Saturday, April 14, 2012

A Difference in Framing


Non-reformer writes: "Because we know that poorly educated parents and poverty are the root causes of poor achievement."

Reformer responds: "We don't know that at all. In fact, all historical and global evidence would completely contradict that hypothesis. What we know is that poor children in the U.S. are not educated well within the U.S. public education system."

Non-reformer  responds: "Of course it is not poverty itself that affects learning but the EFFECTS of poverty ...."
Curiously, if one could sum up the education Reform mindset, it might come down to this difference in framing.  Reformers tend to want to diminish the effects of SES, and emphasize teacher efficacy.  The response from Non-reformers is generally to push back and emphasize SES.  The Reformer often calls this "making excuses", famously "the soft bigotry of low expectations".  The term reform itself has become loaded as it sets up one particular framework as being reform, and anything else as, well, non-reform.  And when everyone agrees the education system is broken, the non-reformer becomes defined by an implication that they support the system as it stands.

However, most Non-reformers I know (which also happens to be most teachers and non-teachers), actually want even greater reforms to education.  They don't see teachers as the problem, but larger social problems.  They point to all the things the Non-refomer referred to - the EFFECTS - of poverty as being what we need to reform.

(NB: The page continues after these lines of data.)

Simulation summary

Task: estimate the SevenNet-l3i5 (machine-learned potential) result for ordered Ta$_{0.5}$Nb$_{0.5}$W$_{0.5}$Mo$_{0.5}$ [F$\bar{4}$3m, cubic] (remark: without LO-TO splitting).
Answer: highest zone-center phonon frequency 155 cm⁻¹

Task: estimate the MACE-MPA-0 (machine-learned potential) result for Ag$_{2}$Fe$_{6}$PdPt [P4mm, tetragonal].
Answer: volume 14.1 Å³ per atom

Q: What does DFT (r2SCAN) give for Ba$_{3}$Ge$_{4}$ [Immm, orthorhombic] (pressure: 6 GPa)?
A: The longest distance from Ge to its first shell of neighbours is 2.488 Å and the change in volume is -11.47 %.

Task: estimate the r2SCANh result for Ag$_{3}$F$_{7}$Ge [R3m, rhombohedral].
Answer: computed band gap 2.22 eV

Task: estimate the DFT (PBEsol) result for CuGaS$_{2}$ [R$\bar{3}$m, rhombohedral].
Answer: volume 19.2 Å³ per atom
In experiments on CuGaS2 (I-42d), the volume is 18.72 Å³/atom (diffraction).

Q: What does DFT (r2SCAN) give for C$_{2}$N$_{2}$NbTi$_{3}$ [R$\bar{3}$m, rhombohedral] (pressure: 12 GPa)?
A: The change in volume is -3.788 %.

Q: What does DFT (PBEsol) give for In$_{6}$O$_{8}$TaV [Pmm2, orthorhombic] (ε$_{biax}$ = +0.8% in the (001) plane)?
A: The volume is 18.6 Å³ per atom.

Task: estimate the DFT (PBEsol) result for the platinum ruthenium nickel silicide PtRuNiSi3 [Pm, monoclinic].
Answer: volume 12.9 Å³ per atom

Q: What does DFT (r2SCAN) give for As$_{2}$CuU [P4/nmm, tetragonal]?
A: The density of states within about 0.2 eV of the Fermi level is 0.657 states/eV per atom, the spin polarisation near the Fermi level is 79.35 % and the largest spin moment on one atom is 2.366 μB.

Task: estimate the DFT (PBEsol) result for MgRbSb [P4/nmm, tetragonal] (remark: without LO-TO splitting).
Answer: highest zone-center phonon frequency 259 cm⁻¹

Q: What does DFT (PBEsol) give for BaHfAs2O8 [C2/m] (remark: doubtful)?
A: The hole mass (harmonic mean over directions) is 3.399 m_e.

Q: What does DFT (PBEsol) give for MnSnCl6 [P312] (remark: not the ground state)?
A: The computed band gap is 0.44 eV.

Q: What does hybrid DFT (HSE06) give for Ba2BiH [P4/nmm]?
A: The computed band gap is 1.16 eV.

Q: What does hybrid DFT (HSE06) give for ordered Zr$_{0.5}$Ti$_{0.5}$Si$_{2}$ [P$\bar{1}$, triclinic] (sheared by +1.5% between the [100] and [010] axes)?
A: The computed band gap is 0.00 eV.

Q: What does DFT (LDA) give for MoNb$_{2}$Ti [P4/mmm, tetragonal]?
A: The density of states within about 0.2 eV of the Fermi level is 1.321 states/eV per atom and the mean Fermi velocity is 4.091 10⁵ m/s.

Task: estimate the DFT (PBEsol) result for Cu2Al3 [P-3m1] (-0.8% biaxial strain in the (10-10) plane).
Answer: volume 14.4 Å³ per atom

Q: What does DFT (PBEsol) give for PdPt2AgO6 [Cmmm]?
A: The density of states within about 0.2 eV of the Fermi level is 0.367 states/eV per atom.

Q: What does PET-OMat-S (machine-learned potential) give for BaCu$_{3}$O$_{4}$ [Cmmm, orthorhombic] (-2.25% uniaxial strain parallel to [100])?
A: The volume is 15.4 Å³ per atom.
When unstrained BaCu3O4 (Cmmm) is measured, the volume is 14.80 Å³/atom (diffraction).

Q: What does r2SCAN+D3(BJ) give for C$_{10}$H$_{4}$Bi$_{2}$S$_{2}$ [P2$_{1}$/c, monoclinic] (ε$_{biax}$ = +1% in the (001) plane)?
A: The longest distance from S to its first shell of neighbours is 1.743 Å and the strain normal to the (001) plane is -0.420 %.

Task: estimate the DFT (PBEsol) result for NaLaHf2O6 [R3].
Answer: volume 13.1 Å³ per atom

Q: What does DFT (r2SCAN) give for InPS$_{2}$Se$_{2}$ [P1, triclinic]?
A: The volume is 27.0 Å³ per atom.

Task: estimate the TM result for TaTiNbMo3 [P21/m].
Answer: density of states within about 0.4 eV of the Fermi level 0.967 states/eV per atom

Q: What does DFT (PBEsol) give for AgFePt$_{6}$ [I4/mmm, tetragonal]?
A: The volume is 14.8 Å³ per atom.

Q: What does DFT (r2SCAN) give for BaF$_{5}$Pd [Immm, orthorhombic] (ε$_{biax}$ = +1% in the (001) plane)?
A: The longest distance from Ba to its first shell of neighbours is 2.633 Å and the strain normal to the (001) plane is -0.132 %.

Now, part of the difference in frameworks might have to do with a broader sort of political temperament.  Reformers have been so successful because they have built a coalition of conservatives and neo-liberals.  As a group, a common feature is a tendency away from radical, progressivism.  Yet this is exactly what non-reformers would champion. 

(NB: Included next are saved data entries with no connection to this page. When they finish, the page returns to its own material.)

crystal	space group	case	functional	remark	effective mass of electrons [m_e]	experimental value
Mg3TeSe2	Immm	-	WC	doubtful	0.25	-
LaLiCdAs2	P3m1	+0.75% biaxial strain in the (0001) plane	DFT (LDA)	doubtful: the result may owe much to the strain of another method's geometry	0.15	-
Pb3ZrTi2O9	P4/mmm	at 3 GPa	rSCAN	-	0.77	-
Sr2Sc2O5	P4/mmm	on the lattice of Sr2Lu2O5	DFT-HSE06	-	0.78	-
C7H4F2Se	P21/m	at 1 GPa	mBJ	-	1.35	-
Sc2BiSbS6	Cm	-	DFT (LDA)	-	0.73	-
GaTaO4	P1	-	DFT-PBEsol	-	1.42	-
Cd5Hg3S8	P3m1	-	MS1	-	0.09	-
NaBa2Sr2B3N6	Fmmm	-	LMBJ	-	0.63	-
Li2CdSiS2Se2	Pc	-	DFT-r2SCAN	-	0.24	-
Mg3WN4	I-42m	-	DFT-r2SCAN	-	0.70	-
SrMnWO6	P312	-	SCAN+rVV10	doubtful	7.25	-
Rb2CaMgSb2	P-4m2	-0.5% uniaxial strain along [001]	PBEsol+D3	-	0.15	-
wurtzite ZnSe	P63mc	-0.75% uniaxial strain along [1-100]	GLLB-SC	-	0.12	unstrained ZnSe (zincblende, F-43m): electron mass 0.14 m_e (300 K)
LiCa2AgCl6	R3	-1% biaxial strain in the (0001) plane	DFT-r2SCAN	-	0.53	-
cubic CdSe	F-43m	+0.75% uniaxial strain along [111]	DFT-r2SCAN	-	0.09	CdSe (F-43m): electron mass 0.119 m_e (film, doped, 10.5 nm, 4.2 K, cyclotron resonance)
rhombohedral KNbO3	R3m	+2.25% shear strain between [11-20] and [1-100]	DFT (LDA)	-	0.39	-
GaS	R-3m	at 1 GPa	rSCAN	-	0.49	-
Ti3Si2GeN8	Cm	at 10 GPa	DFT-r2SCAN	-	0.97	-
Mg2RuH6	Fm-3m	-	DFT-r2SCAN	-	0.71	-
C9H11ClN2O	P-1	at 1 GPa	optB88-vdW	doubtful	5.07	-
MoSe2	P-6m2	at 1.5 GPa	mTASK	doubtful	0.67	MoSe2 (P63/mmc): electron mass 0.8 m_e (monolayer)
Cs2KRhF6	Fm-3m	-	SG4	-	2.15	-
TeSO4	C2/c	at 4 GPa	r2SCAN+D3(BJ)	doubtful	1.18	-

The reality is of course, that the public is in no mood for radical progressivism.  There is simply no political momentum toward an agenda of going after the EFFECTS (as Linda so succinctly put it) of poverty, which would require massive (OK, *cough* I use this term relatively!  "Imagine if they had to have a bake sale...") state spending. 

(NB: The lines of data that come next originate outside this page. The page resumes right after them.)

Computed values

[PBEsol] Ga3AlAsP2Sb [Aem2, No. 39], Hg_Al, 1 out of 4 (remark: doubtful): substitution energy = 1.45 eV
[LDA] PbSeO3 [P21/m], sheet, 1 layer: ionization potential = 5.88 eV
[PBE] PtCrSb2 [P-3m1, No. 164], (10-10) surface, 14.3-Å-thick slab: density of states within about 0.2 eV of the Fermi level = 0.456 states/eV per atom, spin polarisation near the Fermi level = 15.60 %, largest spin moment on one atom = 3.737 μB
[PBE] Sn4GeCSi10 [Pm, No. 6]: volume = 22.6 Å³ per atom
[PBEsol] CoNi2Cu2 [I4/mmm], (110) surface, 6.9 Å film: work function = 4.81 eV
[PBEsol] TaMn2Al [Fm-3m, No. 225], (110) surface, 6.3-Å-thick slab: surface energy = 2.74 J/m²
[HSE03] B2NP [R3m, No. 160], (11-20) surface, 8.7-Å-thick slab: calculated band gap = 0.87 eV
[PBEsol] CsKAgSbCl6 [F-43m, No. 216]: density = 3.496 g/cm³, mean distance to the nearest neighbour = 2.849 Å, lattice constant a = 10.53 Å, mean distance from Cs to its 12 nearest neighbours = 3.722 Å, mean distance from K to its 12 nearest neighbours = 3.722 Å
[PBE] FeSe [P4/nmm], sheet, 1 layer (remark: doubtful): work function = 4.32 eV [observed: FeSe (P4/nmm): work function 5.05 eV (on the (001) face, by laser photoemission, on a cleaved crystal)]
[PBEsol] cubic perovskite potassium magnesium fluoride, neutral V_F, 35 atoms per supercell: mean outward shift of the defect site's first shell of neighbours = 0.006 Å, largest shift of a host atom = 0.040 Å
[LDA] NiO2 [I4/m], (110) surface, 20.0 Å film (remark: doubtful: it includes the strain energy of another functional's geometry): surface energy = 0.99 J/m²
[PBE+D3(BJ)] HfNbS4 [P2/m], sheet, 1 layer: cleavage energy = 0.50 J/m²
[LDA] tin [P63/mmc, No. 194], (0001) surface, 7.7-Å-thick slab passivated with hydrogen: ionization potential = 4.70 eV
[PBEsol] SnGeSiN4, slab cut parallel to the (100) plane, slab thickness of about 14 Å, indexed in the ordered cell, Sn atoms nearest the surface replaced with Zr: work function = 4.06 eV
[r2SCAN] B2 ScAg: lattice constant a = 3.417 Å [observed: a = 3.412 Å (experimental lattice constant quoted from earlier work)]
[r2SCAN] MnP-type tungsten phosphide [Pnma, No. 62], (001) surface, 12.5-Å-thick slab: work function = 4.89 eV
[r2SCAN] Sc8P3I3 [P-1, No. 2]: density of states within about 0.4 eV of the Fermi level = 0.715 states/eV per atom
[rev-vdW-DF2] NbMoSe3Te [P3m1, No. 156] (remark: doubtful: the average over energy may be far from the value at the Fermi level itself, and can even change the other way): density of states within about 0.4 eV of the Fermi level = 0.474 states/eV per atom
[BLYP] NbWCN [P3m1, No. 156], (11-20) surface, 4.4-Å-thick slab: work function = 3.46 eV
[r²SCAN+D3(BJ)] Ga4TeSeS2 [Cm, No. 8], two-dimensional crystal, 1-layer: mean distance to the nearest neighbour = 2.423 Å, height between the outermost atoms = 4.852 Å, lattice constant a = 3.752 Å, lattice constant b = 6.476 Å
[r²SCAN+rVV10] WSeTe [R3m, No. 160], two-dimensional crystal, layer count 2 (remark: doubtful): ionization potential = 5.49 eV
[r2SCAN] ZnGaAlO4 [Imma, No. 74]: lattice constant a = 5.765 Å, lattice constant b = 5.845 Å, lattice constant c = 8.232 Å
[SCC-DFTB (tight binding)] 4H-silver, (0001) surface, 12.1-Å-thick slab: surface energy = 1.07 J/m² [observed: Ag (Fm-3m): mean surface energy 1.14 J/m² (crystal-vapour)]
[PBE+D3(BJ)] CdHg4Se4Te [Imm2], (010) surface, 4.5 Å film: calculated smallest direct gap = 1.081 eV
[LDA] WMo2 [Fmmm, No. 69], (001) surface, 20.0-Å-thick slab: work function = 4.51 eV
[r²SCANh] Sr4MgZnN4 [Cmmm, No. 65], neutral V_Sr (site 2 of 2), 30 atoms per supercell (remark: doubtful): net spin moment of the cell = 2 μB
[PBE] La3YAs4 [I4/mmm], Hf substituting for Y, 1 in 4: substitution energy = 1.41 eV
[optB86b-vdW] ZrN [P63/mmc], (10-10) surface, 8.2 Å film: work function = 3.66 eV [observed: ZrN (Fm-3m): work function 3.9 eV]
[MACE-MPA-0 (machine-learned potential)] Lu4O3S3 [Pm]: shear modulus (Hill average) = 30.13 GPa, Young's modulus (Hill average) = 77.34 GPa, highest zone-centre vibration of the computed cell = 529.0 cm⁻¹, Poisson's ratio (Hill average) = 0.283, longitudinal speed of sound in a polycrystal = 3.622 km/s, transverse speed of sound in a polycrystal = 1.991 km/s
[LDA] MgCd2ZnO4 [P3m1, No. 156] (remark: doubtful: it includes the strain energy of another functional's geometry): energy of formation = -1.76 eV per atom
[PBE+D3(BJ)] Fe3SSe2 [P3m1, No. 156], two-dimensional crystal, 1-layer: calculated band gap = 0.00 eV
[revPBE+D3(BJ)] K2HgO2 [I4/mmm, No. 139], (100) surface, 7.8-Å-thick slab (remark: doubtful: it includes the strain energy of another functional's geometry): surface energy = 0.65 J/m²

So the neo-liberal model, biased as it is towards the political *possible*, essentially has thrown in the towel on looking at SES as the real reform and emphasizing instead the marginal benefits of squeezing more achievement out of teachers.  Unfortunately, the result has been so good.  I realize my bias as a non-reformer, but there just doesn't seem to be much evidence that union-busting, charters, performance-pay, punitive testing, etc. has really done much at all.

Non-reformers would say, of course, "See.  I told you so."  And the system has been really screwed up.  Teachers feel completely demoralized, their jobs as un-meaningful as ever, expectations higher than ever yet their tasks only more daunting, humanity removed from the profession and countless punitive professional development sessions and administrators forced by their bosses into a bizarro world that fundamentally misunderstands the classroom.

Personally, I think all this "reform", based as much of it has been on an attempt to find consensus and work within political realities has not only made the system worse, but has moved the debate away from where it really should be.  To use an analogy, it would be as a bus were speeding towards you and instead of jumping out of the way, you start running in the opposite direction, hoping it won't catch up.  Well, I think it's finally caught up. 

Reformers talk about making "excuses".  However, I would argue it is they who are the real excuse-makers.  By constantly shifting the blame away from larger, more serious social problems, they excuse them.  The reality is that the achievement gap is based on a fundamental reality: SES means human and societal capital.  The advantaged have a lot more of it than the disadvantaged.  Reformers would have us believe that this inequality can be overcome simply by "better teaching".  They would have us believe that teachers in a poor community should be expected to work twice as hard - be twice as good - as teachers in affluent communities. 

Yet in the end, what this tells poor communities is that, despite your lower levels of human and societal capital, we're not going to give you any more support.  We're going to force to to rely on the same teaching pool as everyone else, even though your needs are so much more profound.   Imagine if we did this with police departments.  What if every neighborhood only got a limited number of service calls, then we blamed the police for the rise in crime rates?

That isn't reform.  It's perpetuation of social inequality by a privileged class who doesn't want to sacrifice for those less fortunate.  It's also a betrayal of what public education has always been about.